Why do people confess to crimes they did not commit? And, surely, this must be a rare phenomenon? In fact, it happens all the time. Psychologist Saul Kassin is the world’s leading expert on false confessions – why innocents confess, how interrogators force false confessions, and why we all believe them.
This conclusive and comprehensive book reveals the psychology behind why innocent men and women, intensely stressed and befuddled by the promises, threats, trickery, and deception of a police interrogation, are duped into confession, no matter how horrific the crime. Featuring riveting case studies, highly original research, work done in tandem with the Innocence Project, and quotes from individuals who confessed to crimes they did not commit, Duped tells the story of how this happens, how the system turns a blind eye, and how to make it stop.
Starting in the 1980’s, Dr. Kassin pioneered the scientific study of police interrogations and confessions. At that time, he distinguished three types of false confessions: voluntary, in which people claim responsibility for crimes they did not commit without outside prompting or pressure; compliant, in which the suspect capitulates to escape a stressful in-custody situation, avoid physical harm or legal punishment, or gain a promised or implied reward; and internalized, in which innocent but psychologically vulnerable suspects become confused, lost their grip on reality, and come to believe that they committed the crime in question. This taxonomy is still universally accepted today.

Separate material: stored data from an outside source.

{"formula": "Sn3Si5", "sg": "R3m", "case": "neutral Si vacancy (site 2 of 5), 32-atom cell, Si-rich", "xc": "PBE", "E_f [eV]": 1.57}
{"formula": "NbWSSe3", "sg": "P3m1", "case": "neutral Nb-on-W antisite, 24-atom cell, from the pure elements", "xc": "PET-MAD-S 1.6 (machine-learned potential)", "remark": "doubtful: it includes the strain energy of another functional's geometry", "E_f [eV]": -1.15}
{"formula": "Ge2Si", "sg": "P3m1", "case": "neutral Ge-on-Si antisite (site 2 of 4), 36-atom cell, Si-rich growth conditions", "xc": "PET-MAD-S 1.6 (machine-learned potential)", "E_f [eV]": -0.03}
{"formula": "W3S4Se2", "sg": "P3m1", "case": "neutral S vacancy (site 1 of 4), 36-atom cell, from the pure elements", "xc": "rev-vdW-DF2", "E_f [eV]": 3.63}
{"formula": "Zr4Pd2O", "sg": "Fd-3m", "case": "neutral O vacancy, 28-atom cell, from the pure elements", "xc": "PBEsol", "E_f [eV]": 6.13}
{"formula": "cobalt nickel silicide CoNi3Si8", "sg": "Cmmm", "case": "neutral Si vacancy (next to 2 Co, 2 Ni and 6 Si), 24-atom simulation cell, with respect to the elemental phases", "xc": "PBE", "E_f [eV]": 1.53}
{"formula": "Ge3Si2", "sg": "R-3m", "case": "neutral Si interstitial, 30-atom cell, Ge-rich growth conditions", "xc": "LDA", "remark": "doubtful: it includes the strain energy of another functional's geometry", "E_f [eV]": 2.99}
{"formula": "W-Mo compound WMo", "sg": "Cmme", "case": "neutral W vacancy, biaxial ε_∥ = -1.6% in (001) ({110} in cubic indices), 36 atoms/cell, W-rich chemical potentials", "xc": "MACE-MPA-0 (machine-learned potential)", "E_f [eV]": 2.87}
{"formula": "gallium aluminum antimonide Ga2Al3Sb5", "sg": "Cm", "case": "neutral Al-on-Ga antisite (site 2 of 2), 30-atom simulation cell, with respect to the elemental phases", "xc": "r²SCAN", "remark": "doubtful: it includes the strain energy of another functional's geometry", "E_f [eV]": -0.08}
{"formula": "Hf-Zr compound HfZr", "sg": "P-6m2", "case": "neutral Zr vacancy, 36-atom cell, Hf-rich growth conditions", "xc": "r²SCAN", "E_f [eV]": 2.41}
{"formula": "tungsten molybdenum nitride WMoN2", "sg": "P3m1", "case": "neutral Mo-on-W antisite, 36-atom simulation cell, with respect to the elemental phases", "xc": "LDA", "E_f [eV]": -0.13}
{"formula": "Zr4C3N", "sg": "Pm-3m", "case": "neutral Zr vacancy (next to 4 C and 2 N), 32-atom simulation cell, with respect to the elemental phases", "xc": "PBEsol", "E_f [eV]": 7.42}
{"formula": "niobium tungsten molybdenum sulfide NbW2MoS8", "sg": "P3m1", "case": "neutral S vacancy (site 3 of 8), 36-atom simulation cell, with respect to the elemental phases", "xc": "LDA", "remark": "doubtful: it includes the strain energy of another functional's geometry", "E_f [eV]": 3.14}
{"formula": "Si6Ge5Sn", "sg": "P1", "case": "neutral Si vacancy (site 4 of 6), 24-atom cell, from the pure elements", "xc": "rSCAN", "remark": "doubtful: it includes the strain energy of another functional's geometry", "E_f [eV]": 2.05}
{"formula": "TiSiC2", "sg": "R3m", "case": "neutral Ti interstitial, 28-atom simulation cell, with respect to the elemental phases", "xc": "RPBE", "remark": "doubtful: it includes the strain energy of another functional's geometry", "E_f [eV]": 1.89}
{"formula": "ruthenium iridium silicide RuIr2Si6", "sg": "P-3m1", "case": "neutral Si vacancy (next to 1 Ir, 3 Ru and 6 Si), 36-atom simulation cell, with respect to the elemental phases", "xc": "LAK", "remark": "doubtful: it includes the strain energy of another functional's geometry", "E_f [eV]": 0.21}
{"formula": "barium cadmium antimonide BaCd2Sb2", "sg": "P-3m1", "case": "neutral Cd interstitial, 30-atom simulation cell, with respect to the elemental phases", "xc": "SevenNet-l3i5 (machine-learned potential)", "E_f [eV]": 0.61}
{"formula": "LiLaIn6", "sg": "P4/mmm", "case": "neutral In vacancy (next to 8 In and 4 La), 32-atom cell, from the pure elements", "xc": "r²SCAN", "E_f [eV]": 0.72}
{"formula": "Mg-Cd-Cu compound Mg3CdCu8", "sg": "P-4m2", "case": "neutral Cu-on-Mg antisite (next to 12 Cu and 4 Mg), 24-atom simulation cell, with respect to the elemental phases", "xc": "LAK", "remark": "doubtful: it includes the strain energy of another functional's geometry", "E_f [eV]": 0.55}
{"formula": "AgCd2CCl", "sg": "Pm", "case": "neutral Cl vacancy, 30-atom simulation cell, with respect to the elemental phases", "xc": "LDA", "remark": "doubtful: it includes the strain energy of another functional's geometry", "E_f [eV]": 2.66}
{"formula": "YPtCu4", "sg": "F-43m", "case": "neutral Cu-on-Y antisite, 24-atom cell, from the pure elements", "xc": "LDA", "E_f [eV]": 3.06}
{"formula": "tungsten molybdenum nitride W4MoN5", "sg": "P-6m2", "case": "neutral N vacancy (site 3 of 3), 40-atom simulation cell, with respect to the elemental phases", "xc": "r²SCAN", "E_f [eV]": 0.18}
{"formula": "silver tantalum antimonide AgTa2Sb3", "sg": "P-4m2", "case": "neutral Sb vacancy (8-fold site), 24-atom simulation cell, with respect to the elemental phases", "xc": "PET-OMat-S (machine-learned potential)", "E_f [eV]": 2.24}
{"formula": "wurtzite SiGe", "case": "neutral Ge vacancy, 36-atom cell, Ge-rich growth conditions", "xc": "PBE", "E_f [eV]": 3.21}
{"formula": "Ge3Si3N8", "sg": "P-6", "case": "neutral interstitial Li, 28-atom simulation cell, with respect to the elemental phases", "xc": "PBE+D3(BJ)", "remark": "doubtful: it includes the strain energy of another functional's geometry", "E_f [eV]": 1.07}
{"formula": "MoSSe", "sg": "Cm", "case": "neutral Mo vacancy (site 2 of 3), 27-atom simulation cell, with respect to the elemental phases", "xc": "PBE+D3(BJ)", "E_f [eV]": 6.73}
{"formula": "C15 ZrMo2", "sg": "Fd-3m", "case": "neutral Zr vacancy, 24-atom cell, Mo-rich growth conditions", "xc": "PBE", "E_f [eV]": 5.00}
{"formula": "In4Al4As3Sb5", "sg": "Cm", "case": "neutral As vacancy (site 2 of 3), 48-atom simulation cell, with respect to the elemental phases", "xc": "PBEsol", "E_f [eV]": 3.30}
{"formula": "zirconium ruthenium carbide Zr2RuC", "sg": "P63/mmc", "case": "neutral Zr interstitial, 32-atom simulation cell, with respect to the elemental phases", "xc": "r²SCAN", "remark": "doubtful: the cell's symmetry or starting geometry may have kept it from a lower structure", "E_f [eV]": 3.00}
{"formula": "Sn4Ge7Si", "sg": "P3m1", "case": "neutral Sn vacancy (site 3 of 4), 36-atom simulation cell, with respect to the elemental phases", "xc": "rev-vdW-DF2", "remark": "doubtful: it includes the strain energy of another functional's geometry", "E_f [eV]": 1.28}
{"formula": "Nb2CAs MAX phase", "case": "neutral interstitial H, 32-atom simulation cell, with respect to the elemental phases", "xc": "rSCAN", "remark": "doubtful: it includes the strain energy of another functional's geometry", "E_f [eV]": 1.40}
{"formula": "molybdenum telluride MoTe2", "case": "neutral Mo-on-Te antisite (site 1 of 2) in a sheet, 36-atom cell, Te-rich growth conditions", "xc": "PBE", "E_f [eV]": 4.33}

Examining famous cases like the Central Park jogger and the Amanda Knox case as well as the scores of ordinary people convicted based on their confessions who have been exonerated by Kassin’s work with the Innocence Project, along with groundbreaking research into how age, race, and station play into false confessions, Duped shows why this stigma persists and how we can reform the criminal justice system to be more just.
Saul Kassin is Distinguished Professor of Psychology at John Jay College of Criminal Justice and Massachusetts Professor Emeritus at Williams College. Kassin pioneered the scientific study of police interrogations and confessions, distinguishing three types of false confessions – a taxonomy that is still universally accepted today. He then developed the first experimental laboratory paradigms used to examine how innocent people are duped into confession and the impact these confessions have in duping judges, juries, and forensic examiners. His work is cited in courts all over the world.
Kassin has received prestigious lifetime contribution awards from the American Psychological Association (APA), the Association for Psychological Science (APS), the American Psychology-Law Society (AP-LS), and the European Association of Psychology and Law (EAPL). Along with hundreds of articles, Kassin has author several college textbooks—including Social Psychology, now in its Eleventh Edition—and scholarly books such as Confessions in the Courtroom, The Psychology of Evidence and Trial Procedure, and The American Jury on Trial: Psychological Perspectives. He and his work have been featured in national and international print and television media including the Oprah Winfrey Show, Science magazine, and Ken Burns’ 2012 film, The Central Park Five, among many others.